* **Aim of the exercise**: Reproduce the lines of the listing exactly, beginning at the top, until the line with "result | expt. |" has been reproduced too.

* **Data provided**:
Simulation summary

Task: estimate the PBEsol result for the neutral Zn vacancy (site 2 of 3) in rhombohedral Zn5MgO6 (No. 146) (24 atoms/cell).
Answer: mean outward shift of the defect site's first shell of neighbours 0.255 Å and largest shift of a host atom 0.273 Å

Q: What does HSE06@PBE give for the (11-20) surface of Ga2AlPAs2 (P3m1) (5.9 Å film)?
A: The calculated smallest direct gap is 1.168 eV.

First-principles data

Compound & Symmetry & System & Method & Theoretical band gap [eV] \\
\hline
Li$_{2}$NaSb & R3m, no. 160 & - & DFT (LDA) & 0.52 \\
Pt$_{3}$HfS$_{3}$Se$_{5}$ & Pm, no. 6 & - & HSE06+D3(BJ) & 0.80 \\
Sr$_{6}$S$_{5}$Se & C2/m, no. 12 & - & DFT-HSE06 & 3.30 \\
barium monoferrite (Fe$_{2}$BaS$_{4}$) & I4/m, no. 87 & - & DFT-PBEsol & 0.28 \\
Cd2Zn3STe4 & R3m & - & HISS & 1.40 \\
Ti$_{2}$O & P4$_{2}$/mnm, no. 136 & - & DFT-HSE06 & 0.00 \\
NaHSe & P2$_{1}$/m, no. 11 & - & DD-RSH-CAM & 4.47 \\
Nb$_{2}$TiBaO$_{8}$ & P-3m1, no. 164 & uniaxial strain ε = +3% along [11-20] & DFT-HSE06 & 4.49 \\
Calculations on Al6 Co1 Ge2 in P-6, #174 (uniaxial strain ∥ [11-20]: -4.5%) with DFT-LDA yield a DOS within ~0.2 eV of EF of 0.377 states/eV per atom.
| compound | symmetry | case | theory | remark | result | expt. |
|---|---|---|---|---|---|---|
| monoclinic AuBiTe2O8 | No. 3 | - | DFT-LDA | - | calculated E_gap 0.85 eV | - |
| tetragonal Nb2O5 | No. 139 | - | WC | doubtful: it includes the strain energy of another functional's geometry | heat of formation -2.60 eV/atom | Nb2O5 (phase not stated): formation enthalpy -454 kcal/mol (298 K) |
| tetragonal Nb3Cr3C4 | No. 99 | at 2.5 GPa | r2SCAN meta-GGA | - | magnetic moment per atom 0.81 μB/atom | - |
| orthorhombic TaRuRhCo | No. 47 | at 7.5 GPa | PET-OMat-S (machine-learned potential) | - | cell volume per atom 13.5 Å³ per atom | - |
| tetragonal PtZnSeTe | No. 123 | - | r2SCAN meta-GGA | - | ρ 9.530 g/cm3; mean nearest-neighbor separation 2.728 Å; unit-cell edge length a 3.862 Å; lattice constant c 5.456 Å; average nearest-neighbor distance at the 6-coordinate Zn site 2.730 Å | - |
| PbF2 | Fm-3m | -1.5% biaxial strain in the (111) plane | DFT (PBEsol) | - | calculated smallest direct gap 4.453 eV | unstrained PbF2 (Fm-3m): band gap 5.84 eV (298 K, reflectance) |
| monoclinic ordered CdSnS1.5Se0.5 | No. 8 | - | DFT (PBEsol) | - | heat of formation -0.48 eV/atom | - |
| tetragonal BiOBr | P4/nmm | -0.75% uniaxial strain along [100] | MACE-MPA-0+D3(BJ) (machine-learned potential) | without LO-TO splitting | highest Γ-point phonon frequency 475 cm^-1 | - |
| tetragonal ZrO2 | No. 137 | under biaxial strain of +3.6% in the (001) plane | DFT (PBE) | - | calculated E_gap 3.34 eV | unstrained ZrO2 (tetragonal, P42/nmc): band gap 5.8 eV |
| monoclinic ordered Sn0.5Ge0.5Se0.25Te0.75 | No. 8 | -1% uniaxial strain parallel to [001] | DFT (PBE) | - | E(ε) − E(0) 0.315 meV/atom; σ (uniaxial, tension positive) -0.304 GPa | - |
| monoclinic PtNi3GeSi3 | No. 6 | under biaxial strain of +1% in the (001) plane | DFT (PBEsol) | - | unit-cell edge length a 5.286 Å; unit-cell edge length b 3.486 Å; lattice constant c 5.669 Å; ρ 8.392 g/cm3; mean nearest-neighbor separation 2.309 Å; shortest bond length from Pt to its first coordination sphere 2.373 Å | - |
| Zr3Ge3N8 | R3 | +2.4% biaxial strain in the (0001) plane | SevenNet-l3i5 (machine-learned potential) | doubtful: it relaxed to a cell whose proportions differ from the given one's by over 8% | E(ε) − E(0) 9.822 meV/atom; mean in-plane stress σ∥ (positive = tensile) 4.549 GPa | - |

* **Exercise solution**:
Simulation summary

Task: estimate the PBEsol result for the neutral Zn vacancy (site 2 of 3) in rhombohedral Zn5MgO6 (No. 146) (24 atoms/cell).
Answer: mean outward shift of the defect site's first shell of neighbours 0.255 Å and largest shift of a host atom 0.273 Å

Q: What does HSE06@PBE give for the (11-20) surface of Ga2AlPAs2 (P3m1) (5.9 Å film)?
A: The calculated smallest direct gap is 1.168 eV.

First-principles data

Compound & Symmetry & System & Method & Theoretical band gap [eV] \\
\hline
Li$_{2}$NaSb & R3m, no. 160 & - & DFT (LDA) & 0.52 \\
Pt$_{3}$HfS$_{3}$Se$_{5}$ & Pm, no. 6 & - & HSE06+D3(BJ) & 0.80 \\
Sr$_{6}$S$_{5}$Se & C2/m, no. 12 & - & DFT-HSE06 & 3.30 \\
barium monoferrite (Fe$_{2}$BaS$_{4}$) & I4/m, no. 87 & - & DFT-PBEsol & 0.28 \\
Cd2Zn3STe4 & R3m & - & HISS & 1.40 \\
Ti$_{2}$O & P4$_{2}$/mnm, no. 136 & - & DFT-HSE06 & 0.00 \\
NaHSe & P2$_{1}$/m, no. 11 & - & DD-RSH-CAM & 4.47 \\
Nb$_{2}$TiBaO$_{8}$ & P-3m1, no. 164 & uniaxial strain ε = +3% along [11-20] & DFT-HSE06 & 4.49 \\
Calculations on Al6 Co1 Ge2 in P-6, #174 (uniaxial strain ∥ [11-20]: -4.5%) with DFT-LDA yield a DOS within ~0.2 eV of EF of 0.377 states/eV per atom.
| compound | symmetry | case | theory | remark | result | expt. |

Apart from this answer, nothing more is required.